#### [Work to complete]
**A)** Answer these questions from the text on Daniel Jones.
(i) What is the New York Giants' record?
(ii) How many years did Jones spend in New York?
(iii) Who is the punter for the Colts?
**B)** The text on Daniel Jones contains a sentence beginning "He’s leading touchdown drives". List everything that this sentence says about how Jones is playing.
**C)** In one or two sentences, explain why, according to the text on Daniel Jones, he and the Colts offense have made NFL history.

#### [Exercise text]

Segment Open

If you wanted evidence that we live in a simulation, look no further than what's happening with Daniel Jones. The New York Giants are 0-2. The Indianapolis Colts are 2-0, meaning Danny Dimes, by some divine power, is undefeated.
In a twist so strange it might break Giants fans’ brains, the same quarterback who spent six years underwhelming in New York is suddenly thriving in Indianapolis. He’s leading touchdown drives, standing tall and looking confident in the pocket, and not turning the ball over. For a guy who made punting practically a Big Blue tradition, Jones hasn’t even let Indy use theirs.
The @Colts are the first team in the Super Bowl era to not punt in either of their first two games in a season 🤯#ForTheShoe pic.twitter.com/SGwXuqsNpu
— NFL+ (@NFLPlus) September 14, 2025
Seriously, Colts punter Rigoberto Sanchez hasn’t been called upon once this season. Not once. Through two games, Jones and the Horseshoe offense have made NFL history, becoming the first team in the Super Bowl era to start the season with two straight games without a single punt. And jobs are on the line.

Segment Closed

#### [Dataset extract]
Segment Open

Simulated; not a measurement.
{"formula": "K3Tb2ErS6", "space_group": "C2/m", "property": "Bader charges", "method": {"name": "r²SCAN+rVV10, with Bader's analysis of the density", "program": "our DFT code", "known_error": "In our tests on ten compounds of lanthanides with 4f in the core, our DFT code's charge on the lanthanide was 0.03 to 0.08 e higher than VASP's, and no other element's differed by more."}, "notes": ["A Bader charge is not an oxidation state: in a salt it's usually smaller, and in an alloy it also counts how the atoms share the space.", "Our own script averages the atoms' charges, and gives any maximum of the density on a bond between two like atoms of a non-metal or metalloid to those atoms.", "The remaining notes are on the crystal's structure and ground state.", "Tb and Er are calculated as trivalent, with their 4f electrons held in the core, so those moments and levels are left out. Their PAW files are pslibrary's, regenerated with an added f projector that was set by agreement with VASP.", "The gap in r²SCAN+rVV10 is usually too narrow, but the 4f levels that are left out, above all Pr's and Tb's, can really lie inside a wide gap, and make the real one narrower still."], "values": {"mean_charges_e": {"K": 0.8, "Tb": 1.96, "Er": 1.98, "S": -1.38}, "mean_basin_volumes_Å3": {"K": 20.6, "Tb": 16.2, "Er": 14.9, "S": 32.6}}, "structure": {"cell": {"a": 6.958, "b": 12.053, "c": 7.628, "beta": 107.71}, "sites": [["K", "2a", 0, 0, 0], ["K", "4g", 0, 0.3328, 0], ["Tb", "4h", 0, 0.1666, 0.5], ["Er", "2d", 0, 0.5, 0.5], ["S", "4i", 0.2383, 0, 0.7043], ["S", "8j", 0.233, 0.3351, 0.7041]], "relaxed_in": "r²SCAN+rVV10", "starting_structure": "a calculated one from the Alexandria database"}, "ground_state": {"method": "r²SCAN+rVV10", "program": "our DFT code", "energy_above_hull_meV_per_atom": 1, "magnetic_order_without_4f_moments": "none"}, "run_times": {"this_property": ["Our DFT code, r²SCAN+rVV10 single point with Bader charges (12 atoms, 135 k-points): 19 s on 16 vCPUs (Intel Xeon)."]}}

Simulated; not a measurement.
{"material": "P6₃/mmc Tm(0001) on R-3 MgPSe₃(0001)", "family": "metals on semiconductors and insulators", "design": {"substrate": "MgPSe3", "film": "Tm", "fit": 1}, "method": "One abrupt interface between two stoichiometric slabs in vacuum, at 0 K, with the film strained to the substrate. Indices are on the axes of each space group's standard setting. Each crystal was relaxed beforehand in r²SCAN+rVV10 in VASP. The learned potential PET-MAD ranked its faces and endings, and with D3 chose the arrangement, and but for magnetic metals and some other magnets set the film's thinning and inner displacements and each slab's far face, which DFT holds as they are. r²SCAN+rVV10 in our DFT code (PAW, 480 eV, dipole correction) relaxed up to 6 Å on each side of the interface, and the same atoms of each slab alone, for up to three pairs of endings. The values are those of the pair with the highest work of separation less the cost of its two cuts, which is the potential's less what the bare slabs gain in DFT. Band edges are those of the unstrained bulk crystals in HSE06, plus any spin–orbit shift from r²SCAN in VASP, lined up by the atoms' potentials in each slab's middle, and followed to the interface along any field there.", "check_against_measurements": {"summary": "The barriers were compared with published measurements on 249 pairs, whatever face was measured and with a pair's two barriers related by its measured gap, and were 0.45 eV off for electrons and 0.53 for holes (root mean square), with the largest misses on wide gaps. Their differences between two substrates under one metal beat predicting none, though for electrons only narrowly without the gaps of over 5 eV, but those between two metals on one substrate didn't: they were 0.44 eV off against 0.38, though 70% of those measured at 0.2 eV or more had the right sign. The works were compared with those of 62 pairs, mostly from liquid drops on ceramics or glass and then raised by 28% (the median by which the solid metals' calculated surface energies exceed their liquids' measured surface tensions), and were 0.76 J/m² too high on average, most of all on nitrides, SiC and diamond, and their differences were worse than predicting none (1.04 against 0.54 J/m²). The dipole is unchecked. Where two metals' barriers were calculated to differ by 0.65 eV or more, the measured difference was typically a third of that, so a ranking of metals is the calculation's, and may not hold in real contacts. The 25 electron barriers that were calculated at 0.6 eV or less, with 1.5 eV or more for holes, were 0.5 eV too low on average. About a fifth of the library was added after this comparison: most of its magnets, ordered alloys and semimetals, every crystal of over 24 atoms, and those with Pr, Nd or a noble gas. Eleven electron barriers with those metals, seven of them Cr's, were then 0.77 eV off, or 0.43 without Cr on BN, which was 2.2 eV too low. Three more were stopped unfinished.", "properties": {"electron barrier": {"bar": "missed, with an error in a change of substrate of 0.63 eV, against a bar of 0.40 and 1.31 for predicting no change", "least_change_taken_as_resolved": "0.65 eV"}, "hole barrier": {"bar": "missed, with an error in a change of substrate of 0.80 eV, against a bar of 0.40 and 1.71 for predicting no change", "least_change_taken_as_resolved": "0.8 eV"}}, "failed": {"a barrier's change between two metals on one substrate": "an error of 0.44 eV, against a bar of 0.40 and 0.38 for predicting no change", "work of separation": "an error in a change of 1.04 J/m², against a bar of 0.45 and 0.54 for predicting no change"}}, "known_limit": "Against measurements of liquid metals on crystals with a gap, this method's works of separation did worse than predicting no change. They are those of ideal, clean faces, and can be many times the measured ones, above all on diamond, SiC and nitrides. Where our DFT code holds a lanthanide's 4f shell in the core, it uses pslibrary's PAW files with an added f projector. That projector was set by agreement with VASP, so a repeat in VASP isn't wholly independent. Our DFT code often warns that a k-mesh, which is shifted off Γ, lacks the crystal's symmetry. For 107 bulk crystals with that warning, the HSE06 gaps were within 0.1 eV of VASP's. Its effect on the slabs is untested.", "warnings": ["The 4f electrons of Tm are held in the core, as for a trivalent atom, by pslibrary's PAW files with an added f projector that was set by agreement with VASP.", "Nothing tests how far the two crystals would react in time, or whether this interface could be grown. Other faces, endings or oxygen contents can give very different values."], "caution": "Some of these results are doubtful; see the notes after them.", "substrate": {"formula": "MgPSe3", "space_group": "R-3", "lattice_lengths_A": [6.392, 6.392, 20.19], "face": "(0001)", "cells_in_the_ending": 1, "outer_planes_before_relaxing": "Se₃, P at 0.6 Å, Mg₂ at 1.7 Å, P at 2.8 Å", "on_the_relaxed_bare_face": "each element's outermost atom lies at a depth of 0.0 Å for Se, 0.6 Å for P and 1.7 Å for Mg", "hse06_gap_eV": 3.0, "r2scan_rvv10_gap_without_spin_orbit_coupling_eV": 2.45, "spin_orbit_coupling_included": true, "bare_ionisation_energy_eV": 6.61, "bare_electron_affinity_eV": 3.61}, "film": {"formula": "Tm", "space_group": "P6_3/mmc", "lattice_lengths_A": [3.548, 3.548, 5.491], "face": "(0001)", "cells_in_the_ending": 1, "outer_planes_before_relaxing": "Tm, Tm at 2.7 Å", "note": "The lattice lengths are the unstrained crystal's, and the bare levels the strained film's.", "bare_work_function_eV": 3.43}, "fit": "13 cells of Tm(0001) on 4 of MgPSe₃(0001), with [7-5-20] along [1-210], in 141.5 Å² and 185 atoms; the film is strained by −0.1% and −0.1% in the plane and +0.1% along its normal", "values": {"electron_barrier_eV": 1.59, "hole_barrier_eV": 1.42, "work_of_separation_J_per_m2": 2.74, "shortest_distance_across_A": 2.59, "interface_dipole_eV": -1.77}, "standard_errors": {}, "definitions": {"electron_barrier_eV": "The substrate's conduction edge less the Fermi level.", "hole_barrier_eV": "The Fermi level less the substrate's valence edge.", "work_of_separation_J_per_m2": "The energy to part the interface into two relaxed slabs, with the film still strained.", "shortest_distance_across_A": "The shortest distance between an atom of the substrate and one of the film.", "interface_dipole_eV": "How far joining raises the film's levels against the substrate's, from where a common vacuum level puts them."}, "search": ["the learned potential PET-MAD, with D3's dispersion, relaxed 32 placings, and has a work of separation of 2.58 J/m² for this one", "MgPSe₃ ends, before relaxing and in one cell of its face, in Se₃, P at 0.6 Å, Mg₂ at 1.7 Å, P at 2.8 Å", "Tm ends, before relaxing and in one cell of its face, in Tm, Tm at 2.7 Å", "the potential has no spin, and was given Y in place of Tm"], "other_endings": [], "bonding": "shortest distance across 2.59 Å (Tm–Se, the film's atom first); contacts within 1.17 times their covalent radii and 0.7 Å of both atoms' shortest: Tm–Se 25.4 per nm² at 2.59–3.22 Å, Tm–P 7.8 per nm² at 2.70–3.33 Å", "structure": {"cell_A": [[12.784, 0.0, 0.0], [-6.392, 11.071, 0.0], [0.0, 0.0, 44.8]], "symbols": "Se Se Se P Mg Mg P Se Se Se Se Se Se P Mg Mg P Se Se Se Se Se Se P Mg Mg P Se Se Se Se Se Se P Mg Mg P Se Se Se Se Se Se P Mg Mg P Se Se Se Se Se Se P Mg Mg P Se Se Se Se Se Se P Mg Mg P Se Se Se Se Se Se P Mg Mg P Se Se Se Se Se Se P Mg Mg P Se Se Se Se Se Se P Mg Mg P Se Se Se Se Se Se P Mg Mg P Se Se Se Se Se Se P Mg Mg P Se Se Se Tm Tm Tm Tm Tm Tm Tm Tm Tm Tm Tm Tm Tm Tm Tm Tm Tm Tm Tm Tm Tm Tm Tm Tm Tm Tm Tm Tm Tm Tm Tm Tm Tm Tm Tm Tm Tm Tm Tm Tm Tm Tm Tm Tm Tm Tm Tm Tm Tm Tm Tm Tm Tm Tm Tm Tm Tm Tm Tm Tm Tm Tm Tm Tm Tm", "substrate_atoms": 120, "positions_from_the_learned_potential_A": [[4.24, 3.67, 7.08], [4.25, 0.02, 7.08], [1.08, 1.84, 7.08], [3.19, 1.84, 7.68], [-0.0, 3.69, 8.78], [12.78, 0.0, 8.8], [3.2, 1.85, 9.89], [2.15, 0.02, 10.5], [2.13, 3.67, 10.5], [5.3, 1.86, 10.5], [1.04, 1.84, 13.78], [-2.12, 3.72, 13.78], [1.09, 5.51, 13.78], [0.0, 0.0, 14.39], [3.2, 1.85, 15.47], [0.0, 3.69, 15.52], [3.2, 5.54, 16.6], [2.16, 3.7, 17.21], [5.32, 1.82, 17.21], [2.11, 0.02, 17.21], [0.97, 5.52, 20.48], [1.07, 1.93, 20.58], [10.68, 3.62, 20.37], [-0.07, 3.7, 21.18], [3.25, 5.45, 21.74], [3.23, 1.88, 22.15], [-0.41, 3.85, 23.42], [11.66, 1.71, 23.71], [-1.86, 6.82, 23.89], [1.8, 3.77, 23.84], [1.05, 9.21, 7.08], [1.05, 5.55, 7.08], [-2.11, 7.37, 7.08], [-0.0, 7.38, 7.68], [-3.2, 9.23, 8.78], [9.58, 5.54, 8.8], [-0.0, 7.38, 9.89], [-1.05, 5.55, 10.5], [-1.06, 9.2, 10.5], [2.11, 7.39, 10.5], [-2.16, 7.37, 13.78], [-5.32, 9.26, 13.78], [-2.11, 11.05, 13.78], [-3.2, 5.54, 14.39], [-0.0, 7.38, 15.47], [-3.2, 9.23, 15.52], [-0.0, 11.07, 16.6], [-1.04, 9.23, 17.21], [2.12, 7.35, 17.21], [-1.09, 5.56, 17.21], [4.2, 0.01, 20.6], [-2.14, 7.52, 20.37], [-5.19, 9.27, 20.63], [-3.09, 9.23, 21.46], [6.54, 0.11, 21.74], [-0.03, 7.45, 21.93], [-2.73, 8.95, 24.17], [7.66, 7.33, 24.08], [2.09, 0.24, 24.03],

Segment Closed

#### [Answers to the problems]
**A)**
(i) 0-2
(ii) Six years
(iii) Rigoberto Sanchez

**B)**
- Leading touchdown drives
- Standing tall in the pocket
- Looking confident in the pocket
- Not turning the ball over

**C)** The Colts have played their first two games of the season without a single punt. No other team in the Super Bowl era had started a season that way before them.